Drake added, “As someone who doesn’t yet have a manager or agent, and has only worked on low-budget indies, the Board thought I was an easy target. But, isn’t protecting the most vulnerable the very the point of having a union? Instead, I was punished for being transparent, denied due process and a fair trial, and pressured to ‘name names’ without protection against legal threats.”
Bush and Doyle likewise call into question the board’s decision to hand them harsher punishments than the recommendations of their trial committees.
The trial committee recommended that Bush receive a confidential letter of censure and a ban from serving as a strike captain for three years. In a statement to The Hollywood Reporter, Bush said, “A jury of my union peers found me innocent of breaking the Strike Rules in an eight-hour trial, but the guild decided to ignore their recommendation and punish me as though I did. To make matters worse, when I let them know I wanted to exercise my right to appeal the punishment at a private membership meeting, they denied me that right, instead passing a resolution to change the appeal process — in violation of the Guild Constitution and violation of federal labor law — presumably to make this appeal as public and punishing as possible.”

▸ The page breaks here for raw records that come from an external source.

["Ti", 0.1372, 0.6238, 0.744], ["Ti", 0.8834, 0.0272, 0.8946], ["O", 0.1828, 0.364, 0.6587], ["Ti", 0.0889, 0.2408, 0.6864], ["O", 0.4297, 0.2273, 0.86], ["O", 0.0475, 0.8982, 0.76], ["Ti", 0.5901, 0.5895, 0.7816], ["Ti", 0.8295, 0.3335, 0.6866], ["O", 0.5935, 0.77, 0.848], ["O", 0.943, 0.9849, 0.8148], ["O", 0.2862, 0.6301, 0.7243], ["Zr", 0.643, 0.9025, 0.7505], ["Zr", 0.3636, 0.0485, 0.8305], ["O", 0.552, 0.5226, 0.6594], ["Ti", 0.5177, 0.3495, 0.6754], ["Ti", 0.397, 0.5487, 0.7302], ["O", 0.8862, 0.8649, 0.9072], ["Ti", 0.5182, 0.85, 0.9393], ["O", 0.3451, 0.5497, 0.8577], ["Ti", 0.0825, 0.1716, 0.8168], ["Ti", 0.1614, 0.4658, 0.8648], ["O", 0.3519, 0.1617, 0.962], ["Ti", 0.8065, 0.4933, 0.7521], ["Zr", 0.6637, 0.01, 0.6823], ["O", 0.6332, 0.8277, 0.9617], ["O", 0.52, 0.7041, 0.764], ["O", 0.0804, 0.1204, 0.7227], ["O", 0.3951, 0.4432, 0.7621], ["O", 0.1124, 0.7127, 0.713], ["O", 0.8437, 0.491, 0.7118], ["O", 0.8393, 0.6804, 0.6577], ["O", 0.5152, 0.0135, 0.9594], ["O", 0.8097, 0.4596, 0.8414], ["Ti", 0.2371, 0.2605, 0.7496], ["O", 0.5157, 0.8798, 0.7126], ["O", 0.6637, 0.9983, 0.9132], ["Zr", 0.9435, 0.4833, 0.8114], ["O", 0.8425, 0.6781, 0.9605], ["O", 0.1682, 0.311, 0.9584], ["O", 0.6691, 0.3419, 0.6595], ["O", 0.1146, 0.2894, 0.8514], ["O", 0.7765, 0.0108, 0.8611], ["O", 0.2625, 0.3709, 0.7146], ["Zr", 0.6096, 0.3946, 0.8437], ["Zr", 0.7149, 0.7326, 0.6841], ["O", 0.0281, 0.0395, 0.871], ["O", 0.7981, 0.1823, 0.6573], ["O", 0.1448, 0.822, 0.9595], ["O", 0.8994, 0.7822, 0.707], ["O", 0.0048, 0.9756, 0.961], ["O", 0.698, 0.5746, 0.7541], ["O", 0.4119, 0.0431, 0.785], ["O", 0.1649, 0.9044, 0.8069], ["O", 0.948, 0.7699, 0.8433], ["O", 0.4383, 0.9402, 0.8505], ["Ti", 0.3687, 0.0475, 0.9299], ["O", 0.3424, 0.9728, 0.7268], ["Zr", 0.5602, 0.8979, 0.8737], ["Zr", 0.5098, 0.1599, 0.7387], ["Ti", 0.9699, 0.8227, 0.941], ["O", 0.1409, 0.8068, 0.6623], ["O", 0.6323, 0.0779, 0.7566], ["O", 0.9623, 0.5134, 0.6615], ["O", 0.1275, 0.5054, 0.9038], ["Ti", 0.7398, 0.8887, 0.8235], ["O", 0.6717, 0.3108, 0.961], ["Ti", 0.977, 0.6734, 0.682], ["O", 0.3341, 0.3824, 0.9016], ["O", 0.2556, 0.1213, 0.9143], ["O", 0.315, 0.1562, 0.7548]]}, "structure_after_r2scan": {"lattice_angstrom": [[9.567, 5.524, 0.0], [-9.567, 5.524, 0.0], [0.0, 0.0, 45.294]], "sites_fractional": [["Ga", 0.0002, 0.5026, 0.62], ["Ga", 0.164, 0.8324, 0.6207], ["Ga", 0.0039, 0.0145, 0.623], ["Ga", 0.1729, 0.3387, 0.6195], ["Ga", 0.334, 0.6679, 0.6204], ["Ga", 0.3365, 0.1713, 0.6196], ["Ga", 0.5068, 0.5046, 0.6194], ["Ga", 0.6682, 0.8362, 0.6157], ["Ga", 0.4984, 0.9979, 0.6205], ["Ga", 0.6698, 0.3347, 0.6181], ["Ga", 0.8357, 0.6686, 0.6164], ["Ga", 0.8334, 0.1705, 0.6171], ["N", 0.1662, 0.6676, 0.6056], ["N", 0.3321, 0.9997, 0.607], ["N", 0.1705, 0.1709, 0.6055], ["N", 0.3399, 0.5052, 0.6057], ["N", 0.4991, 0.834, 0.6047], ["N", 0.5036, 0.3367, 0.6046], ["N", 0.6699, 0.67, 0.6039], ["N", 0.8374, 0.0053, 0.6048], ["N", 0.6623, 0.1648, 0.6045], ["N", 0.8354, 0.5013, 0.6041], ["N", 0.0029, 0.8437, 0.6067], ["N", 0.0036, 0.338, 0.6057], ["Ga", 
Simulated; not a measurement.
{"film": "amorphous In₂O₃", "defect": "an added H₂ molecule", "series": "H₂ molecules in amorphous In₂O₃, from site to site", "method": "Plane-wave PAW DFT in our DFT code, at the one k-point (¼, ¼, ¼) and at the film's own fixed lattice. r²SCAN found the structures, with the middle of a smooth cutoff at 330 eV in the searches and then at 540 eV. HSE06, DD-PBE0 and HISS are single points at those structures, at 510 eV. DD-PBE0 has 1/ε∞ = 0.243 of exact exchange, by the film's calculated ε∞, and HISS is a double range-separated hybrid. An even number of electrons was relaxed without spin, and then tested for a lower magnetic state in r²SCAN, but in the hybrids only at saddles with a narrow gap. \"HSE06, relaxed\" is no single point, but has each structure converged again in HSE06. At each charge DFT relaxed starting structures about the site, and for a full shell that stayed there a learned potential proposed more. The lowest form at the site was taken, which needn't be the lowest in the cell. Where hops were searched, it then settled, step by step, into any lower minimum that it reaches, with its electrons kept, over less than 0.2 eV or before any hop, and values are for the settled form unless they say otherwise. Only intact H₂ was searched, and a split pair may lie lower. Its turning is treated as a harmonic vibration, which is crude in a wide void. A formation energy has the Fermi level at the conduction edge, counts O from ½O₂ and H from ½H₂ at rest, and has Kumagai and Oba's correction for a charge's images. A level (q/q′) is the Fermi level at which those charges tie. Levels are counted from the same method's conduction edge in the perfect cell, with its atoms at rest, so a negative one is in the gap and a positive one in the band. That edge is at Γ, from a 2×2×2 mesh. Electrons that spread over more than a quarter of the atoms are the band's, and give no value. Atoms' shares and charges, lengths and harmonic wavenumbers are r²SCAN's. A free energy adds the ideal gas and three modes for each atom that comes or goes, and no other change in the film's vibrations or edges. To see whether the glass itself had relaxed, each full shell's form was undone, with any missing O put back in the best of up to 25 holes. A form one hop away wasn't, and may include such a gain. It's the end of one of the lowest few hops, and others may end lower. In, Ga and Zn count as bonded to O within 2.65, 2.35 and 2.5 Å, and to H within 2.45, 2.2 and 2.25. A bond to O is broken or made if it passes that by 0.15 Å on both sides. Coordinates are in Å from the O, the vacant site, the H or the middle of two H.", "film's_making": "The film is modelled by 7 cubic, periodic and stoichiometric cells of 180 atoms, with no surface and no hydrogen of their own. A learned potential cooled each from a melt, at 30 K/ps from 1,900 to 700 K, at no pressure. Most compositions were cooled more slowly, but those like this one then tend to crystallise. 5 more of this film's cells were dropped for beginning to crystallise. r²SCAN relaxed the cells to zero pressure, though a cube keeps a shear stress of about 1 GPa, and aged them: it put a vacancy (neutral, and +2) or a proton at each O, or a hydride beside each metal atom, relaxed, undid that and relaxed again, and kept any form that was over 0.04 eV lower with no O–O or metal–metal bond. A wider search can still find lower ones. A sputtered or ALD film isn't made so, and its structure may differ.", "known_errors": "At 34 sites r²SCAN's search was repeated with twice the effort and another seed. Of their 60 forms, 49 kept their energy within 0.05 eV. Seven came out lower, by up to 0.4 eV (about 30% of r²SCAN's gap), and four higher, by up to 0.75. Where a search of the whole cell converged a vacancy, H⁺ or H⁻ at the same site, that was over 0.05 eV lower in 45 of about 520 comparisons, and by up to 0.9. Forms in five compositions were relaxed again in cells eight times as large, in r²SCAN at the lower cutoff and with no new search. Some bare vacancies then gave their electrons to the band, and fell by 0.4 to 1.5 eV (30% of r²SCAN's gap or more), so the small cell can hold forms that a film wouldn't. They were all three neutral ones whose filled level lay within 0.3 eV of the conduction edge, three of 13 from there to 0.7, and seven of eight at +1 within 0.6, but none of 14 deeper forms. With electrons kept at the defect, 39 levels moved by 0.05 eV (root mean square; 4% of that gap), and 81 formation energies by 0.06, but 20 others, in which more than five atoms move over 0.5 Å, by 0.18 (15%). At the same structures, 16 r²SCAN levels differed in VASP by 0.04 eV, and 40 formation energies by 0.07 (root mean squares; 3 and 5% of the gap). From each method's conduction edge, 29 levels lay on average 0.57 eV higher in r²SCAN than in the RPA with G₀W₀'s edge, and 0.40 higher in HSE06 (19 and 14% of G₀W₀'s gap). DD-PBE0's and HISS's differed from the RPA's by 2 and 5% of it (root mean squares), though their gaps are 17% wider.", "lab_check": "We found no measured energy of H₂ in such a film, so that is unchecked. In crystalline ZnO, r²SCAN's harmonic H–H stretch was 1.4% under the one that measured lines imply.", "cell": {"atoms": "In72 O108", "side_Å": 13.44, "film's_density_g/cm³": 6.77}, "site": "cell 4, site 80, an O that was chosen beside its cell's widest void", "cell's_gap_eV": {"r²SCAN": 0.99, "HSE06": 1.93, "DD-PBE0": 2.55, "HISS": 2.83, "HSE06, relaxed": 2.04}, "charges": [{"charge": "0", "starting_structures": "33, of which 4 went to another place or bonding", "hydrogen_is": "one H on metal and a hydroxyl", "hydrogen": [{"nearest_O_Å": 0.969, "next_O_Å": 3.08, "between_those_O_Å": 3.53, "nearest_O's_metals": "In at 2.21 Å (6 O), In at 2.24 Å (6 O), In at 2.25 Å (6 O)", "other_H_Å": 1.641, "Bader_charge_e": 0.59}, {"nearest_O_Å": 2.331, "its_metals": "In at 1.74 Å (4 O)", "other_H_Å": 1.641, "Bader_charge_e": -0.38}], "from_the_chosen_site_Å": 3.65, "film's_change": {"furthest_move": "O by 1.17 Å", "move_over_0.5_Å": "5 O and 2 In", "bonds_broken": "5 In–O", "bonds_made": "4 In–O"}, "atoms_within_3.5_Å_xyz": "H 0.06 -0.07 0.82; H -0.06 0.08 -0.82; O 0.86 -0.35 1.28; In -0.87 1.49 -1.43; In 2.12 -1.68 -0.02; O -2.74 0.80 -0.42; O 2.17 -0.72 -1.89; In 2.53 1.12 1.56; O 2.12 2.36 -0.26; O -0.99 3.03 0.10; In -2.99 -1.22 -0.15; O -2.39 -1.62 1.88", "H's_wavenumbers_cm⁻¹": [3626, 1758, 761, 677, 542, 518], "formation_energy_eV": {"r²SCAN": 0.03, "HSE06": -0.3, "DD-PBE0": -0.28, "HISS": -0.79, "HSE06, relaxed": -0.3}, "a_lower_form_one_hop_away": {"hop": "the proton moves to another O", "barrier_in_r²SCAN_eV": 0.46, "formation_energy_eV": {"r²SCAN": -0.06, "HSE06": -0.07, "DD-PBE0": -0.07, "HISS": -0.17, "HSE06, relaxed": -0.08}}, "to_add_for_a_free_energy_eV": {"for its H, against 0.05 bar of H₂": {"100 °C": 0.71, "250 °C": 0.95, "400 °C": 1.18}}}], "repeats": [{"method": "r²SCAN in VASP 6.6.1, with its usual PAW potentials (In_d, Ga_d, Zn, O and H), at 600 eV and at the same k-point and structures. Where a filled level lies within 0.5 eV of the conduction edge, the lower of a singlet and a triplet is taken. A charged cell's PBEsol start warns of BRMIX, as it begins from neutral atoms. The gases, the alignment, the gap and the edge are VASP's own, the last two from a run at Γ alone.", "cell's_gap_eV": 0.96, "formation_energy_by_charge_eV": {"0": 0.17}}], "notes": ["At charge 0, it settled outside the places or the bonding that were searched, and the values are for where it went.", "At charge 0, the film doesn't go back once the defect is undone, but in r²SCAN stays 0.25 eV over where it began."], "note_on_the_runs": "A run of rough relaxations has up to four, with the time of all and the steps of the longest.", "run_times": ["rough r²SCAN relaxations of a search, in our DFT code, 11 runs (180 to 182 atoms): 67 to 595 s each on 8 vCPUs (AMD EPYC).", "relaxations with a learned potential, and not DFT (182 atoms): 7 s on one shared H100.", "r²SCAN relaxation and single point, in our DFT code, 2 runs (180 to 182 atoms): 190 to 345 s each on 8 vCPUs (AMD EPYC).", "single points in HSE06, DD-PBE0, HISS, with the search for lower states, in our DFT code, 2 runs (180 to 182 atoms): 40 to 45 s each on one H200.", "HSE06 relaxation and single point, in our DFT code, 2 runs (180 to 182 atoms): 21 to 30 s each on one H200.", "r²SCAN force constants by finite differences, in our DFT code (182 atoms): 1,814 s on 8 vCPUs (Intel Xeon).", "the molecule H₂ in each method, in our DFT code (2 atoms): 69 s on one H200.", "rough r²SCAN relaxations of a search, in our DFT code (180 atoms): 16 s on one H200.", "r²SCAN relaxation and single point, in our DFT code (180 atoms): 17 s on one H200.", "single points in r²SCAN, HSE06, DD-PBE0, HISS, with the search for lower states, in our DFT code (180 atoms): 139 s on one H200.", "single points in HSE06, with the search for lower states, in our DFT code (180 atoms): 42 s on one H200."]}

7.983], [-7.871, -0.901, 10.391], [-1.535, 2.726, 9.83], [-6.341, 0.001, 9.832], [-4.693, 2.705, 9.873], [-3.183, -0.019, 9.874], [-7.869, 2.748, 9.89], [-3.088, 1.804, 10.569], [-4.788, -0.921, 10.571], [-6.271, 1.811, 10.617], [-1.604, 4.537, 10.62], [-7.858, -2.413, 12.952], [-7.86, 0.304, 12.953], [-3.922, 0.313, 13.008], [-3.932, 3.038, 13.01], [-1.986, 1.67, 12.88], [-5.868, -1.05, 12.89], [-5.921, 1.679, 13.05], [-1.935, 4.405, 13.052], [-7.858, -1.057, 15.069], [-3.965, 1.674, 15.121], [-7.858, 1.674, 15.065], [-3.885, -1.051, 15.123], [-5.889, 3.054, 15.051], [-1.963, 0.329, 15.054], [-1.963, 3.017, 15.058], [-5.887, 0.291, 15.058], [-1.948, 4.394, 17.158], [-7.852, 0.307, 17.126], [-5.88, -1.055, 17.163], [-3.921, 3.034, 17.192], [-1.959, 1.673, 17.17], [-7.854, -2.412, 17.124], [-5.897, 1.673, 17.151], [-3.922, 0.311, 17.193], [-3.93, -1.049, 19.292], [-1.955, 3.037, 19.239], [-7.849, -1.05, 19.186], [-5.882, 3.031, 19.235], [-3.907, 1.671, 19.295], [-1.953, 0.307, 19.24], [-7.851, 1.673, 19.168], [-5.883, 0.313, 19.234], [-5.891, -1.052, 21.308], [-3.914, 3.028, 21.39], [-1.943, 1.673, 21.317], [-7.846, -2.43, 21.268], [-5.867, 1.67, 21.32], [-3.913, 0.3, 21.391], [-1.956, 4.393, 21.318], [-7.845, 0.324, 21.285]]}}], "run_times": ["structure search with the learned potential PET-MAD, 7 runs (111 to 228 atoms): 666 to 2,402 s each on 16 vCPUs (AMD EPYC).", "r²SCAN relaxation in our DFT code, 4 runs (143 to 228 atoms): 282 to 723 s each on 16 vCPUs (AMD EPYC).", "r²SCAN single point in our DFT code (205 atoms): 1,893 s on 16 vCPUs (AMD EPYC).", "r²SCAN single point in our DFT code, 3 runs (143 to 228 atoms): 195 to 297 s each on 16 vCPUs (AMD EPYC)."]}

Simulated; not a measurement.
{"title": "On LaF₃(0001), one La atom takes 3 C₂H₅ in exchange for the surface's halide", "sort": "ligand exchange", "process": "A model of a step in thermal atomic layer etching. Materials and reagents are varied systematically, so this pair needn't be a known or workable etch.", "surface": "LaF₃(0001). The reacting atom is one of the top La atoms, chosen for its low coordination. It starts with 9 F as neighbours, of which no F is terminal.", "notation": "Each energy is that of its equation's right side less the left, so it's negative where energy is released. What isn't in square brackets is a gas.", "series": [{"series": "On fluorides and fluorinated surfaces, a metal atom takes 3 C₂H₅ in exchange for the surface's halide", "what_changes": "the surface", "here": "LaF₃(0001)"}, {"series": "On LaF₃(0001), one La atom takes 3 of an anionic ligand in exchange for the surface's halide", "what_changes": "the ligand", "here": "C₂H₅"}, {"series": "On LaF₃(0001), one La atom takes one C₂H₅ after another", "what_changes": "their number", "here": 3}, {"series": "On fluorides and fluorinated surfaces, a metal atom takes as many C₂H₅ as its valence", "what_changes": "the surface", "here": "LaF₃(0001)"}], "method": {"slab": "The slab was cut from the crystal, at r²SCAN+rVV10's lattice, as a stoichiometric and nonpolar one whose ending the learned potential PET-MAD chose. Both its sides were relaxed in r²SCAN+rVV10 before its lowest atoms were held. For this record DFT relaxed all but the 24 held atoms of the slab's 108 (La₂₇F₈₁), in a periodic cell of 12.39 by 12.39 Å at 60° (1.33 nm²) that is 30 Å high.", "dft": "Plane-wave PAW DFT in our DFT code, with a cutoff of 570 eV (around which the plane waves fade out), the Γ point alone, Gaussian smearing of 0.02 eV and a dipole correction. Each gas is one molecule in a box, at the same cutoff. Structures were converged on r²SCAN+rVV10's own forces, to 0.03 eV/Å unless a doubt says otherwise, by our optimiser, in which a learned potential only chooses the next point. Each energy is then a single point with a search for lower electronic states, magnetic ones included. The values in HSE06-D3(BJ), rev-vdW-DF2, RPBE and ωB97M-V are such single points on r²SCAN+rVV10's structures, and not those methods' own minima or saddles. RPBE has no dispersion term, so can put a state that dispersion binds, as it does a large adsorbed molecule, far too high.", "search": "Each changed surface was searched with the potential PET-MAD-S 1.6, learned from r²SCAN without spin, with D3(BJ) added, in 432 to 480 relaxations from random starts, short hot dynamics, ligands placed anew and hops of anions. Only forms in which every ligand is whole and bonded to the reacting atom, and no other metal atom has moved by over 1.6 Å, were counted. Those counts include a deeper search, from new starts and with more moves of anions, for the surface with 2 C₂H₅ on its La atom and 2 F fewer, the surface with 3 C₂H₅ on its La atom and 3 F fewer and the surface without its La atom and 3 F. The vacancy was also searched without the limit on moves, which gained 0.1 eV at most. Molecules' shapes and spins were searched with the learned potential OrbMol-v2. DFT relaxed the lowest one or few of each, and its own lowest is given. A lower form may exist.", "crystal": "The bulk crystal is LaF₃ in the space group P-3c1, relaxed in r²SCAN+rVV10, with a 4×4×3 mesh of k-points."}, "known_errors": ["This sort missed our check against the temperatures at which chlorosilanes and TiCl₄ begin to etch fluoride powders, which tests only an order. Over 17 cases, the energy of an atom's whole removal from one flat face in r²SCAN+rVV10 put 28 of 38 like pairs (74%) in the measured order, where the mark was 75% and chance gives 50%. Those cases rest on seven slabs, and no other ligand or sort of surface was tested.", "A search with twice the effort and another seed led DFT to a form of one of the changed surfaces over 0.1 eV lower in 11 of 46 repeated cases (by up to 1.33 eV). Those repeats were made without any deeper search. On halides, slabs with 1.5 to 2.1 times the atoms changed 12 cases' energies by 0.076 eV on average (2.1% of their mean size), and by at most 0.22. VASP, on the same structures and where it found the same total moments, changed 26 cases' energies by 0.035 eV on average (1.3% of their mean size), and by at most 0.18. A finer k-mesh changed 24 cases' energies by 0.007 eV on average (0.2% of their mean size), and by at most 0.08.", "With two or more ligands on the atom, one search alone can miss a far lower form. On matching slabs of Hf and Zr compounds, its summed uptakes agreed within about 0.2 eV for one ligand, but with more they differed by 0.6 to 1.5 eV in 10 of 38 pairs. With a deeper search on both, 10 of 64 pairs still differed by 0.5 to 3.0 eV.", "Molecules and crystals passed our check of the changes between like cases, against measured or tabulated enthalpies, which include the vibrations that these energies lack. r²SCAN+rVV10's mean errors, with their shares of the enthalpies' mean size, were 0.17 eV (5%) for 19 sublimations of halides, 0.10 eV (9%) for 13 gaseous dimers and adducts, 0.31 eV (33%) for 9 gas reactions that each exchange two to four F for Cl (half of it from InF₃ alone) and 0.33 eV (35%) for 4 reactions that form gaseous acetylacetonates. In the first two groups its values mostly lie above the enthalpies. On r²SCAN+rVV10's structures the four shares were 4, 8, 50 and 52% in HSE06-D3(BJ); 11, 10, 39 and 46% in rev-vdW-DF2; 43, 42, 41 and 53% in RPBE; 4, 5, 35 and 24% in ωB97M-V.", "Energies are electronic ones, extrapolated to no smearing, with no zero-point, thermal or entropy terms and no spin–orbit coupling. They hold for this slab and coverage, and the slab's size wasn't varied for this case.", "These are differences between minima. No barrier was calculated, nor any decomposition of the ligands, and each gas is the one written molecule, though some would condense or form larger ones."], "values": [{"quantity": "energy to take up the last ligand from its acid", "definition": "[the surface with 2 C₂H₅ on its La atom and 2 F fewer] + C₂H₆ → [the surface with 3 C₂H₅ on its La atom and 3 F fewer] + HF", "eV": {"r²SCAN+rVV10": 4.48, "HSE06-D3(BJ)": 4.18, "rev-vdW-DF2": 4.27, "RPBE": 4.23, "ωB97M-V": 4.58}, "agreement": "The 4 methods with dispersion agree on the sign, and span 0.40 eV, or 9% of r²SCAN+rVV10's value. RPBE, without dispersion, has the same sign as r²SCAN+rVV10."}, {"quantity": "energy for the atom to leave with its ligands", "definition": "[the surface with 3 C₂H₅ on its La atom and 3 F fewer] → [the surface without its La atom and 3 F] + La(C₂H₅)₃", "eV": {"r²SCAN+rVV10": 4.06, "HSE06-D3(BJ)": 3.94, "rev-vdW-DF2": 3.34, "RPBE": 0.57, "ωB97M-V": 4.27}, "agreement": "The 4 methods with dispersion agree on the sign, and span 0.93 eV, or 23% of r²SCAN+rVV10's value. RPBE, without dispersion, has the same sign as r²SCAN+rVV10."}, {"quantity": "energy for the atom to leave as its plain halide", "definition": "[the starting surface] → [the surface without its La atom and 3 F] + LaF₃", "eV": {"r²SCAN+rVV10": 6.3, "HSE06-D3(BJ)": 5.88, "rev-vdW-DF2": 5.32, "RPBE": 3.04, "ωB97M-V": 6.5}, "agreement": "The 4 methods with dispersion agree on the sign, and span 1.18 eV, or 19% of r²SCAN+rVV10's value. RPBE, without dispersion, has the same sign as r²SCAN+rVV10."}, {"quantity": "energy of the whole removal from this site", "definition": "[the starting surface] + 3 C₂H₆ → [the surface without its La atom and 3 F] + La(C₂H₅)₃ + 3 HF", "eV": {"r²SCAN+rVV10": 14.64, "HSE06-D3(BJ)": 13.91, "rev-vdW-DF2": 13.58, "RPBE": 11.51, "ωB97M-V": 14.86}, "agreement": "The 4 methods with dispersion agree on the sign, and span 1.28 eV, or 9% of r²SCAN+rVV10's value. RPBE, without dispersion, has the same sign as r²SCAN+rVV10."}, {"quantity": "energy of the whole removal from the bulk crystal", "definition": "[one La atom's share of the bulk crystal] + 3 C₂H₆ → La(C₂H₅)₃ + 3 HF", "eV": {"r²SCAN+rVV10": 12.91, "HSE06-D3(BJ)": 12.44, "rev-vdW-DF2": 12.19, "RPBE": 10.85, "ωB97M-V": 13.09}, "agreement": "The 4 methods with dispersion agree on the sign, and span 0.90 eV, or 7% of r²SCAN+rVV10's value. RPBE, without dispersion, has the same sign as r²SCAN+rVV10."}, {"quantity": "energy to take up the last ligand from another reagent", "definition": "[the surface with 2 C₂H₅ on its La atom and 2 F fewer] + Zn(C₂H₅)₂ → [the surface with 3 C₂H₅ on its La atom and 3 F fewer] + ZnF(C₂H₅)", "eV": {"r²SCAN+rVV10": 3.16, "HSE06-D3(BJ)": 2.96, "rev-vdW-DF2": 3.0, "RPBE": 2.95, "ωB97M-V": 3.32}, "agreement": "The 4 methods with dispersion agree on the sign, and span 0.36 eV, or 11% of r²SCAN+rVV10's value. RPBE, without dispersion, has the same sign as r²SCAN+rVV10."}, {"quantity": "energy of the whole removal from this site by that reagent", "definition": "[the starting surface] + 3 Zn(C₂H₅)₂ → [the surface without its La atom and 3 F] + La(C₂H₅)₃ + 3 ZnF(C₂H₅)", "eV": {"r²SCAN+rVV10": 10.69, "HSE06-D3(BJ)": 10.26, "rev-vdW-DF2": 9.78, "RPBE": 7.67, "ωB97M-V": 11.08}, "agreement": "The 4 methods with dispersion agree on the sign, and span 1.30 eV, or 12% of r²SCAN+rVV10's value. RPBE, without dispersion, has the same sign as r²SCAN+rVV10."}], "notes": ["In the search for the surface with 2 C₂H₅ on its La atom and 2 F fewer, the learned potential met a form 0.12 eV below its own lowest, in which a ligand was no longer bonded to the reacting atom, and which DFT didn't calculate. That form was passed over, so the state may be metastable.", "In the search for the surface with 3 C₂H₅ on its La atom and 3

She added, “I love my union but not the actions that they have taken. Our union does not stand for illegal witch-hunts and kangaroo courts. I love the Guild, and I believe that standing up for my due process makes our Guild better and stronger.”
In his position statement, Doyle claimed that the union’s trial committee recommended a confidential censure for him after he underwent a disciplinary hearing. Instead, the board “decided to be harshly punitive with this very public shaming – a wildly disproportionate punishment for an offense which the Board’s own investigative committee concluded had been unknowing and unintentional.”
For her part, Roth called her excommunication from the guild “excessive and disproportionate” because she was not working for a signatory company, but for an independently financed Canadian TV series. She alleges that after a defective disciplinary process, the chair of her trial committee, a former public defender, “refused to sign the committees report, resigned and then wrote a four-page letter to the Board outlining her deep concerns over how flawed the discipline process was.”
THR has reached out to all who were accused for comment.
Per the constitution of the writers’ union, disciplined members can appeal the board’s decisions and call for a vote from members in good standing with the union. If the majority of members vote to keep the ruling in place, the discipline remains; if not, an “alternative action” proposed by the accused person will be undertaken.
The vote will take place online between 10 a.m. PT on May 6 and 2 p.m. PT on May 9.